# Inverse of a function

1. Jan 29, 2010

### hangover

If a function is bijective, then its inverse exists. Is there any example that inverse of a function exists but the original function is not bijective?

2. Jan 29, 2010

A function has to be bijective in order to have an inverse.

3. Jan 29, 2010

### elibj123

A function can be locally bijective, so it's inverse exists only in some finite interval.

For example $$x^{2}$$ is not a bijective in any interval containing x=0 (since f'(0)=0) but if you restrict yourself to x>0, then you off course have the inverse
$$f(x)=\sqrt{x}$$ or in x<0 the inverse is $$f(x)=-\sqrt{x}$$.
┄┄┄┄┄┄
--- What to do ---
• 1. Answer these from the thread on the inverse of a function, marking the answers the same way.
(a) Which username appears with the post that begins "If a function is bijective"?
(b) According to the post that begins "A function has to be bijective", what must a function be bijective in order to have?
(c) Which inverse of $$x^{2}$$ is given for x<0?
• 2. List every expression that the thread on the inverse of a function encloses in double dollar signs, in order of appearance, one per line and with the dollar signs kept.

--- Supplied records ---
┄┄┄┄┄┄
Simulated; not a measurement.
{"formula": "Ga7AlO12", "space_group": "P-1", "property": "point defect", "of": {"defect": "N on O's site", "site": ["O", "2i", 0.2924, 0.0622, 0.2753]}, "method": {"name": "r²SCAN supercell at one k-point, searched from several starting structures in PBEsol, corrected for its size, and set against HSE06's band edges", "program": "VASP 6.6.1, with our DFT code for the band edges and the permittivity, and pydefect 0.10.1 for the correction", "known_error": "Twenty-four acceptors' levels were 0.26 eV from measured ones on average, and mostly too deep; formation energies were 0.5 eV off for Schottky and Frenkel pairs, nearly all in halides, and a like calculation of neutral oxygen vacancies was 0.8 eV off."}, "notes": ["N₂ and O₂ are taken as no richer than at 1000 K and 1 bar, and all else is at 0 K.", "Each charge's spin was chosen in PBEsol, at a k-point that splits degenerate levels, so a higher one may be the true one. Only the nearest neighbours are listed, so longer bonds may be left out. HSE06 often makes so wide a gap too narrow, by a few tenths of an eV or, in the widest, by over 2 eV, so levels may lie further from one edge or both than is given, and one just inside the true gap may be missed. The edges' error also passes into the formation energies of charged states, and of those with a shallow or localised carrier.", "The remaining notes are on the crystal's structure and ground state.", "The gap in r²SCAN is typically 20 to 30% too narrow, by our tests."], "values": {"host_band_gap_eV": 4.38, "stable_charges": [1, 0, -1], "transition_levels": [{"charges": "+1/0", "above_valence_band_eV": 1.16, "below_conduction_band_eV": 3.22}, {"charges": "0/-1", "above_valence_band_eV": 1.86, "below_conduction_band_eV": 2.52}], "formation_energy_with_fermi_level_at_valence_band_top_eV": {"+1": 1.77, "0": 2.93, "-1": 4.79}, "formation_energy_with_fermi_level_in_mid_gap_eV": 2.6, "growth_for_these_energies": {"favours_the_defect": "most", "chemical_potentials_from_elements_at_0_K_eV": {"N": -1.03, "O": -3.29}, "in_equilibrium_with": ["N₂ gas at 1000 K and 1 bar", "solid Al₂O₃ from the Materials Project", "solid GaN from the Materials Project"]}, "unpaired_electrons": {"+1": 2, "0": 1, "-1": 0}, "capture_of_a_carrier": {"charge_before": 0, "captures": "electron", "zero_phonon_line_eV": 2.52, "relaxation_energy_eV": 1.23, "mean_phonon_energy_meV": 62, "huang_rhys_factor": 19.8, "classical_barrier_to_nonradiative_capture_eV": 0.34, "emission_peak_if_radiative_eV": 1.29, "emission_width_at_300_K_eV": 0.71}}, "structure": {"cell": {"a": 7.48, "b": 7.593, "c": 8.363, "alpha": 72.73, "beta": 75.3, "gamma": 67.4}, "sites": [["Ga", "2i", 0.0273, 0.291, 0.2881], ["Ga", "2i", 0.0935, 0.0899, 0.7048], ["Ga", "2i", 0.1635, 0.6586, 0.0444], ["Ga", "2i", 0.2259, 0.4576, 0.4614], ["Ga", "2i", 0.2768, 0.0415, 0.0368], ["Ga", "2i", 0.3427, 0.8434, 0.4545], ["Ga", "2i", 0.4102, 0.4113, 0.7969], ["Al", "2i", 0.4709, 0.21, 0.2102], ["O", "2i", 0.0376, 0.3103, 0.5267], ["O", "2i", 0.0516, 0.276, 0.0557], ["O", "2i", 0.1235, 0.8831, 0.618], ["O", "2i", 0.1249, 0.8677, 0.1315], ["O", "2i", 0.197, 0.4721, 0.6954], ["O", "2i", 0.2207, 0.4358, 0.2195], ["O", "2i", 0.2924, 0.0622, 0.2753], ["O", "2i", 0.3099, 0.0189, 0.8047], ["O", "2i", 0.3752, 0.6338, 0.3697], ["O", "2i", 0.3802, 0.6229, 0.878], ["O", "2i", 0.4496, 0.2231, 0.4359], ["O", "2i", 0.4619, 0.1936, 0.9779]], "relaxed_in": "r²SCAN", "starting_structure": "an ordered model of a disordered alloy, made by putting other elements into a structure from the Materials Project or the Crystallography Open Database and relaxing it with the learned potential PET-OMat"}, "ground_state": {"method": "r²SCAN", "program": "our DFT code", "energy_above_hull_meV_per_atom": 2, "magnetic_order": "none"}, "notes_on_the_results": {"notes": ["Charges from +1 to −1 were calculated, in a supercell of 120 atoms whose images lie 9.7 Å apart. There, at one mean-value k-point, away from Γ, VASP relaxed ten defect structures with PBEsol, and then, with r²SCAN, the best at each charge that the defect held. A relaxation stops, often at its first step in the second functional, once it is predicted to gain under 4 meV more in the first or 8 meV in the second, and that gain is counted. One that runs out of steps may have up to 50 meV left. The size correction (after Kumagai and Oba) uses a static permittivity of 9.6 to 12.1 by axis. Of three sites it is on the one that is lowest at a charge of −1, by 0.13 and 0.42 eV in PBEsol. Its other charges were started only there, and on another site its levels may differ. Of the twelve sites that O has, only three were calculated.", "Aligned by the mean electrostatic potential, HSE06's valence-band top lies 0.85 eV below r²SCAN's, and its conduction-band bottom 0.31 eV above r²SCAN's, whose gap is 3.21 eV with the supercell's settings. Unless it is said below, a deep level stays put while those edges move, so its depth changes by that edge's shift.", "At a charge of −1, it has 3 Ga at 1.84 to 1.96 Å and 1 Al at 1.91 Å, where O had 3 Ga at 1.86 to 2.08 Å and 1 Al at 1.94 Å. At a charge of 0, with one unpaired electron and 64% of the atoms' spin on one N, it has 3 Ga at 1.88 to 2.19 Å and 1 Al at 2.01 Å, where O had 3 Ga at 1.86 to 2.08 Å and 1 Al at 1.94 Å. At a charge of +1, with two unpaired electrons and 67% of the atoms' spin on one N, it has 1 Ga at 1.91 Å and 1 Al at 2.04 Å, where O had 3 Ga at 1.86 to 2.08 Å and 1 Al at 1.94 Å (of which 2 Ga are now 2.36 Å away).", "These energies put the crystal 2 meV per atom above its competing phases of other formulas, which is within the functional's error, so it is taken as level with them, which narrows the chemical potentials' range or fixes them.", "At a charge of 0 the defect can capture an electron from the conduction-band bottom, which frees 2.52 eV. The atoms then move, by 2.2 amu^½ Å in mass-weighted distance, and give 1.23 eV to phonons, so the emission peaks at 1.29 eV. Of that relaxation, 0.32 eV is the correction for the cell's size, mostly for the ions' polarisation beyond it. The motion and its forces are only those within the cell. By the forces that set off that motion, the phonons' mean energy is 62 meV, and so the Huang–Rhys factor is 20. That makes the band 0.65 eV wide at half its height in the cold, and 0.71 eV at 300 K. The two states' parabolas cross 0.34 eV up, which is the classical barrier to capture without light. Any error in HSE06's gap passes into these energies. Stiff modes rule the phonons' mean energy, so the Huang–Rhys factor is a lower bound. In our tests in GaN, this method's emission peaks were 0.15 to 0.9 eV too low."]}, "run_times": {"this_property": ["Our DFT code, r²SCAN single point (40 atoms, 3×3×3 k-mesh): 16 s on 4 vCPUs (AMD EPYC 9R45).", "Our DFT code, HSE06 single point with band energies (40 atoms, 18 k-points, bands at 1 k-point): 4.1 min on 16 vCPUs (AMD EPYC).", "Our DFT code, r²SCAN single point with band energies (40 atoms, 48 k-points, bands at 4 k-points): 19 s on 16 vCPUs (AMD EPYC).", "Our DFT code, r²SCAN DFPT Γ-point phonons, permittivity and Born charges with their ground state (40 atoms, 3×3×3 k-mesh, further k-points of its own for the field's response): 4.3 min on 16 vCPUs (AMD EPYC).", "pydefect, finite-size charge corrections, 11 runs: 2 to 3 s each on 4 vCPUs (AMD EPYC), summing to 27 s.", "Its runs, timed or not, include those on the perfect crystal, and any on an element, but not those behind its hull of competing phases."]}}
┄┄┄┄┄┄
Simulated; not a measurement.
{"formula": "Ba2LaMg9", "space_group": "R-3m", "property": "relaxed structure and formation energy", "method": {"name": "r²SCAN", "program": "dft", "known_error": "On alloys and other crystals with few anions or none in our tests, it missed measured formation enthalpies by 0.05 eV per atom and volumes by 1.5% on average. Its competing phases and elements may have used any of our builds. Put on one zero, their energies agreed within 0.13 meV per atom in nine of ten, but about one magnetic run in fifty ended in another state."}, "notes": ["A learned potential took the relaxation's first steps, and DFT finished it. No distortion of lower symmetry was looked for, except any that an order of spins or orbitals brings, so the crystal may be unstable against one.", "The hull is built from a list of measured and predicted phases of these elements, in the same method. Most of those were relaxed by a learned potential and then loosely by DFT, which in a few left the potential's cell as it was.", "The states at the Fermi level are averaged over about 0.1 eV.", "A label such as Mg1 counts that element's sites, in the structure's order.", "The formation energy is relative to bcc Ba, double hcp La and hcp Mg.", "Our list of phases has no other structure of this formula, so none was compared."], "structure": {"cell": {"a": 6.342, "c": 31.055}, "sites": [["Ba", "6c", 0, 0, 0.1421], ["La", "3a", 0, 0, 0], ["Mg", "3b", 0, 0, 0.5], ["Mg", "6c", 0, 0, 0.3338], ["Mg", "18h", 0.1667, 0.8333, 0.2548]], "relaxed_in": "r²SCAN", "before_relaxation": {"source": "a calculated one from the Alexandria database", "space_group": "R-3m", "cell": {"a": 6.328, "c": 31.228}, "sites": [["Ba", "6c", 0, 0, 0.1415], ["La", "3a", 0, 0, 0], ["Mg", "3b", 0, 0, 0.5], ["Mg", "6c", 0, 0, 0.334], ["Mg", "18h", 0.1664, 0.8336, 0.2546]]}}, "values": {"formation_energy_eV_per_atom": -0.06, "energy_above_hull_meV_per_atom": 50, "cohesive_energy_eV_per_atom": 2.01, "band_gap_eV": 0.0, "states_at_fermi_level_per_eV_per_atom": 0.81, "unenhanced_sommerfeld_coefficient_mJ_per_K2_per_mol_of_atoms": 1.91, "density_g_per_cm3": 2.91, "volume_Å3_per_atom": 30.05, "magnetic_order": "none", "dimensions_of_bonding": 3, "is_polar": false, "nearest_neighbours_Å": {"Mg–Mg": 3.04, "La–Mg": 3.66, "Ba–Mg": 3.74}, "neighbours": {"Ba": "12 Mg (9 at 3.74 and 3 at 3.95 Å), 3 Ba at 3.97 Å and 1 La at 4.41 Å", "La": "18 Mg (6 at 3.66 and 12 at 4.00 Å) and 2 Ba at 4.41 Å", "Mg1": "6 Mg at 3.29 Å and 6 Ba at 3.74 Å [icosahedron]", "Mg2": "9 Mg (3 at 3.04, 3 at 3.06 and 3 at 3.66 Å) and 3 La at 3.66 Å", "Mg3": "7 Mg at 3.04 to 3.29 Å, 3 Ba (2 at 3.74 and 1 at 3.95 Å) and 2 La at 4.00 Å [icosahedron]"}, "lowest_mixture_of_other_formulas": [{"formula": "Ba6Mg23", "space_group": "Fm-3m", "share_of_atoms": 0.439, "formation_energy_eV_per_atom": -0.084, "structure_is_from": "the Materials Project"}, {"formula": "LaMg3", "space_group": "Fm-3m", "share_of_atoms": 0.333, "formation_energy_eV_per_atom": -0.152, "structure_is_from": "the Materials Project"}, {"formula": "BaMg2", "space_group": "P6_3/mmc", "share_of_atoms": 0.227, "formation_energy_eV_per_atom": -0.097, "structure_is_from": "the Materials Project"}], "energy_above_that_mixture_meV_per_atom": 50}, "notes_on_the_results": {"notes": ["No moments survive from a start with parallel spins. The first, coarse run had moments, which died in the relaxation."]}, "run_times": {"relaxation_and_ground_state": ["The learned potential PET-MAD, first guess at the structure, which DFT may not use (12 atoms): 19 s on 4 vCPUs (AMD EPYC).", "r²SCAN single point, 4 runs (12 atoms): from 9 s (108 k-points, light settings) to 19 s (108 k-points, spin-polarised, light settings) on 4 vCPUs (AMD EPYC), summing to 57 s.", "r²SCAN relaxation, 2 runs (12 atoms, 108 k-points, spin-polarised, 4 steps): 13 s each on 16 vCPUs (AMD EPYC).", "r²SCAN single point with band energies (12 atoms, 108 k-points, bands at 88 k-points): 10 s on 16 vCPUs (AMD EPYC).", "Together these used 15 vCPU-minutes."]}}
┄┄┄┄┄┄
--- Answers for the tasks ---
• 1.
(a) hangover
(b) An inverse
(c) $$f(x)=-\sqrt{x}$$

• 2.
$$x^{2}$$
$$f(x)=\sqrt{x}$$
$$f(x)=-\sqrt{x}$$